== Task directions ==
Using the thread about the traffic speed hypothesis test, answer the following:
1. What four speeds were observed, in miles per hour?
2. If the significance level is set at 0.05, what value does Answer 1 give for each tail?
3. What kind of tool does the author of Answer 2 use?

== Given text ==
======

Question

We wish to see if, on average, traffic is moving at the posted speed limit of 65 miles per hour along a certain stretch of Interstate 70. On each of four randomly selected days, a randomly selected car is timed and the speed of the car is recorded. The observed speeds are 70, 65, 70, and 75 miles per hour. Assuming that speeds are Normally distributed with mean μ, we test whether, on average, traffic is moving at 65 miles per hour, by testing the hypotheses H0: μ = 65, Ha: μ ≠ 65.

Answer 1

First you need to set you significant level. Since Ha: μ ≠ 65, you're dealing with a two-tailed test. If you set the significant level at 0.05 (5%), then it would be 0.025 (2.5%) per tail.

65 is you mean. You need to find the difference between μ and the sample mean. That difference would be in ''units'' of miles per hour. You need to convert that difference into ''units'' of standard deviation.

\(units\ of\ standard\ deviation = \large{ \frac{\bar{x}-\mu}{\sigma}}\)

Since you're not given σ, you need to estimate it with the sample standard deviation (sd).

Hence, what I've written in Latex code is called a t-statistics and you'll need a t-table to figure out the proportion (percentage) to see how the hypothesis testing goes.

Take the difference --> Estimate sd --> convert difference into units of sd --> take a look at your degrees of freedom --> Find the proportion with a t-table or t-calculator (you can find the proportion for a tails with 0.025 and then multiply that value by 2, to account for the other tail).

Answer 2

I use this T-calculator:

http://surfstat.anu.edu.au/surfstat-home/tables/t.php

It's neat.

======

== Material supplied ==

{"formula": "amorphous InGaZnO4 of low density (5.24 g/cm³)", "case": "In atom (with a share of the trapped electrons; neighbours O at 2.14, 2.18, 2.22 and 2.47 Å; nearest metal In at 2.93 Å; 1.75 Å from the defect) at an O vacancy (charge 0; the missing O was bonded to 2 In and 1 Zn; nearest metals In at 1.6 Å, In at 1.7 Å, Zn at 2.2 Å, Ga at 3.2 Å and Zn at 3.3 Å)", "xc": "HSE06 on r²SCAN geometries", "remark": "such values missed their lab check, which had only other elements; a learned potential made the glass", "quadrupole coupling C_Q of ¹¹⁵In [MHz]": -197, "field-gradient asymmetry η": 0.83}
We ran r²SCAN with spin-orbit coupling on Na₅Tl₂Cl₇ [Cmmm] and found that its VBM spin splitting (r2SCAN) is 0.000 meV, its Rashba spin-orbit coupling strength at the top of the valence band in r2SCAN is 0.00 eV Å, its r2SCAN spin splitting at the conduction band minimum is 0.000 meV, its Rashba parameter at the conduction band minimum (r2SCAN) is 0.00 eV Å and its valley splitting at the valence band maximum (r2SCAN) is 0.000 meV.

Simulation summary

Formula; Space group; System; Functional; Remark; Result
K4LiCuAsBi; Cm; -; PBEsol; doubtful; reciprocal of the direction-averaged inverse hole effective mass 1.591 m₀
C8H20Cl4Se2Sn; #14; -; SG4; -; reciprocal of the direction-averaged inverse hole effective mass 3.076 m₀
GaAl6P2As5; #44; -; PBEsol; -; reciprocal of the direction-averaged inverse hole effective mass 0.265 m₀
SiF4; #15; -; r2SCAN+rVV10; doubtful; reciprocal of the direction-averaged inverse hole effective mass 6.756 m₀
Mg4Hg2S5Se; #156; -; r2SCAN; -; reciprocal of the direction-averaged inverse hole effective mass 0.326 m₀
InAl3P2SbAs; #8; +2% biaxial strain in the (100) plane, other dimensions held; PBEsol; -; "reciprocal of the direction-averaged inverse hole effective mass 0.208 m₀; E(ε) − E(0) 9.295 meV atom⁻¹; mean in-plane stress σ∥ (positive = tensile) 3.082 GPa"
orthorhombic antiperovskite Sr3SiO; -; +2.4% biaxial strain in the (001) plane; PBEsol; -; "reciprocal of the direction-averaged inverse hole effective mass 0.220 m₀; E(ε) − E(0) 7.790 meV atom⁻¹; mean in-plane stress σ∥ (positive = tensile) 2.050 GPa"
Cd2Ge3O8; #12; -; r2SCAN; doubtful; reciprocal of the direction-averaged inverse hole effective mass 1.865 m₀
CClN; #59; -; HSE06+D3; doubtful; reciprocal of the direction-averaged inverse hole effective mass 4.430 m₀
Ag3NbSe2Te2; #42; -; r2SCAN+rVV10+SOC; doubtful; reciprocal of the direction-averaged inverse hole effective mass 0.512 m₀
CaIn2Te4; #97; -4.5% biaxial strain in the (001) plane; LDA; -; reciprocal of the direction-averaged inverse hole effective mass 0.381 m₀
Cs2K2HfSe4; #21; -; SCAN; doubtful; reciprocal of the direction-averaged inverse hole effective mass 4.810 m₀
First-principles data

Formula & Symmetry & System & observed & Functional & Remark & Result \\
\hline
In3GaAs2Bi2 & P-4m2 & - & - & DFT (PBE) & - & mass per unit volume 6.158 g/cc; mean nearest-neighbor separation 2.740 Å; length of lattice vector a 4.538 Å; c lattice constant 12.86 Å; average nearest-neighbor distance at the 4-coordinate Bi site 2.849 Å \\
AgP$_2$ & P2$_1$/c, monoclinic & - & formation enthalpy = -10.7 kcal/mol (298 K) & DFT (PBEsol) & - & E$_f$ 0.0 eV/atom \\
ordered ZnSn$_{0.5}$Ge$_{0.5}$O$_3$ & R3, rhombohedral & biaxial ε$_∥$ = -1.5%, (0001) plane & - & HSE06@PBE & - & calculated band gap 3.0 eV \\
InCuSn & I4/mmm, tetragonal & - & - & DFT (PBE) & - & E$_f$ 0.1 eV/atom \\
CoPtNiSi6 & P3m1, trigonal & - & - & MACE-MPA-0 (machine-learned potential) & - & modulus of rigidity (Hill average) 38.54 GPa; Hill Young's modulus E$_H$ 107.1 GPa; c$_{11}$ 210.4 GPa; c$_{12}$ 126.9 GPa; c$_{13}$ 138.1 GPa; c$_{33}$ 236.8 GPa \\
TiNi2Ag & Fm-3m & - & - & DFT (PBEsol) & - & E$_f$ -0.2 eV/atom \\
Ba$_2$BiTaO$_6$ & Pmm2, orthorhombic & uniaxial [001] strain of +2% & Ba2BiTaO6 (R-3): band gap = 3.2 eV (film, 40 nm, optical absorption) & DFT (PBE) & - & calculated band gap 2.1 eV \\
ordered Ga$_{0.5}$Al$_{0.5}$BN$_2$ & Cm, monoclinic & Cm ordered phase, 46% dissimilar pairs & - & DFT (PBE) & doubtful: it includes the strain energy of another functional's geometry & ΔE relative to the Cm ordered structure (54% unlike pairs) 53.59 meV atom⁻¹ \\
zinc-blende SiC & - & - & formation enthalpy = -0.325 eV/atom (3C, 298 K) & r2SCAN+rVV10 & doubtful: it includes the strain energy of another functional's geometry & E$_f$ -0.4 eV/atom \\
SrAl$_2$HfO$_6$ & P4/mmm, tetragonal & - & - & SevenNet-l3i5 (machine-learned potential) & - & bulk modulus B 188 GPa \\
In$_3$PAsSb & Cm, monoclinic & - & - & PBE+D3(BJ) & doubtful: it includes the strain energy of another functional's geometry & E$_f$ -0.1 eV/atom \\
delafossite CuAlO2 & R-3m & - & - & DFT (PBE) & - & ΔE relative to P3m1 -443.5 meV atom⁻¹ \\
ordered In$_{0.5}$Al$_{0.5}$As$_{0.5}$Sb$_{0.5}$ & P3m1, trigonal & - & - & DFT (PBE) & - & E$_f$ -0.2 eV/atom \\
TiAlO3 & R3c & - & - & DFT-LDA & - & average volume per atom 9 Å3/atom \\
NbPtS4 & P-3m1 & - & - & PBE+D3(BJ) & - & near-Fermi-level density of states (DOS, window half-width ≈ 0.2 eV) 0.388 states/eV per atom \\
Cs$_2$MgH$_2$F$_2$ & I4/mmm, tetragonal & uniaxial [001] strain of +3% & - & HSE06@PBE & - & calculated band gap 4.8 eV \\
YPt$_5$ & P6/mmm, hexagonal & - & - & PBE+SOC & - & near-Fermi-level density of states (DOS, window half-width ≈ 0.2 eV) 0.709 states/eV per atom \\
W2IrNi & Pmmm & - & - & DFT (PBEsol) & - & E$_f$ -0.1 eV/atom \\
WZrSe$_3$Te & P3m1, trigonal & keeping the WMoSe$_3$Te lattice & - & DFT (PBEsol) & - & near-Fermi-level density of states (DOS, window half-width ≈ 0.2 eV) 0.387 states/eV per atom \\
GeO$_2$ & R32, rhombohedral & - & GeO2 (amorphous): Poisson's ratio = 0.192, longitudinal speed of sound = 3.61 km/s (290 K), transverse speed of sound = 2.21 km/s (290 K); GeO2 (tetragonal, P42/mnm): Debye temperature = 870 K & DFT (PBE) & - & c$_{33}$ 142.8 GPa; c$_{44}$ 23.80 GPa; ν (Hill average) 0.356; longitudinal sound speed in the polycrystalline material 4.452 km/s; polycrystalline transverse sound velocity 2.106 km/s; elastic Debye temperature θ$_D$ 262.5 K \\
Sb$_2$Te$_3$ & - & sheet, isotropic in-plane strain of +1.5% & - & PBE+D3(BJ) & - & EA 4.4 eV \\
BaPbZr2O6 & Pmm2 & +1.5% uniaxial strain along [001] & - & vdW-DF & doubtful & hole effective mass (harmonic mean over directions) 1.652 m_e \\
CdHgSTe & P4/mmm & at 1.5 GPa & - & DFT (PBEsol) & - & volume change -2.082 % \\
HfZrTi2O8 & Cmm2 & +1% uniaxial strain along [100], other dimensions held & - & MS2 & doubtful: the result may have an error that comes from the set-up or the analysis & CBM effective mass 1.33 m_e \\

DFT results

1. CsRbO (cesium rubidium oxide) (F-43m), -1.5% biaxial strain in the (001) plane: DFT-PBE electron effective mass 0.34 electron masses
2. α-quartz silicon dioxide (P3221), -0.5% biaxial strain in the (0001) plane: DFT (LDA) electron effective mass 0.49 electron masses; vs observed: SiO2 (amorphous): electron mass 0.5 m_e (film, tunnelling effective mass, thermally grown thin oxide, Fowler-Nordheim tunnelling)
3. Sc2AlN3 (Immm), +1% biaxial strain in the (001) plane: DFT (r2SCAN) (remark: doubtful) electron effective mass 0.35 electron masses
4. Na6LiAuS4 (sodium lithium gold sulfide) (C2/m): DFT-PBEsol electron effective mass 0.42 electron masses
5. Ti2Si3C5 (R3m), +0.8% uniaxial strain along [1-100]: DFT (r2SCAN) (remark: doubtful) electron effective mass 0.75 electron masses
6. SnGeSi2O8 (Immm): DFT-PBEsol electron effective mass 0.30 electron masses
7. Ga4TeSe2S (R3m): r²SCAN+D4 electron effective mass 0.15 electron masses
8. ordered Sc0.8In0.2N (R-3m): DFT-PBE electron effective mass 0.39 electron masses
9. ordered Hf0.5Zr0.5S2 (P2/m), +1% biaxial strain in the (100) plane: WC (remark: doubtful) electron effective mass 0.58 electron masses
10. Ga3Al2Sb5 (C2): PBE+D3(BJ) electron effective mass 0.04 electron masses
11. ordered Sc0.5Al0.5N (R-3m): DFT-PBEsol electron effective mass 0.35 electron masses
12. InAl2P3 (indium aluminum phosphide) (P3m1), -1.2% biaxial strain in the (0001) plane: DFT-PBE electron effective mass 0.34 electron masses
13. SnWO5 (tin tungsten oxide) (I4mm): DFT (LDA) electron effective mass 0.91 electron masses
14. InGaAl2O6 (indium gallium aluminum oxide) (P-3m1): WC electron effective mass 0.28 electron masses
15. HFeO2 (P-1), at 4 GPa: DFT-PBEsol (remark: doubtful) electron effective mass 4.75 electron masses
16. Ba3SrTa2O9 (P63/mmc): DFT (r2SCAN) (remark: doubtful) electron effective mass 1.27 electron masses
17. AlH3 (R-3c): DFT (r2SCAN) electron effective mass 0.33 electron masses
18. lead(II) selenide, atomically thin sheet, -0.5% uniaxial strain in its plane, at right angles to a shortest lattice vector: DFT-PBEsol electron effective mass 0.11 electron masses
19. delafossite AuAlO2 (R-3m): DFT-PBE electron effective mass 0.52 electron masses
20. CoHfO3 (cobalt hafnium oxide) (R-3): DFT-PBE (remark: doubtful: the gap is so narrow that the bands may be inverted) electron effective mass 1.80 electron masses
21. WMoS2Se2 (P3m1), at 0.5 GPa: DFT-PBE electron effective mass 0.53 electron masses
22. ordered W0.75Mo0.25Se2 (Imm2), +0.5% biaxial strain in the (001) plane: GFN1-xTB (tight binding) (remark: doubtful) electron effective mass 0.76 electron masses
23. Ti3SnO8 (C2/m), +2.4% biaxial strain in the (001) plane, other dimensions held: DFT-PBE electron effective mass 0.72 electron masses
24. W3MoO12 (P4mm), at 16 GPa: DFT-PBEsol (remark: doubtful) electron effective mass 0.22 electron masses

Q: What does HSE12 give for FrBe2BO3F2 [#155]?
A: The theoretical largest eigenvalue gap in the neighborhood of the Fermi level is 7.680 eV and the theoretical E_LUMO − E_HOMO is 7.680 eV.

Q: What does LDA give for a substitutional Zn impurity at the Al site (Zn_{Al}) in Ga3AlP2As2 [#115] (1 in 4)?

======

== Task solution ==
1. 70, 65, 70, and 75
2. 0.025 (2.5%)
3. A T-calculator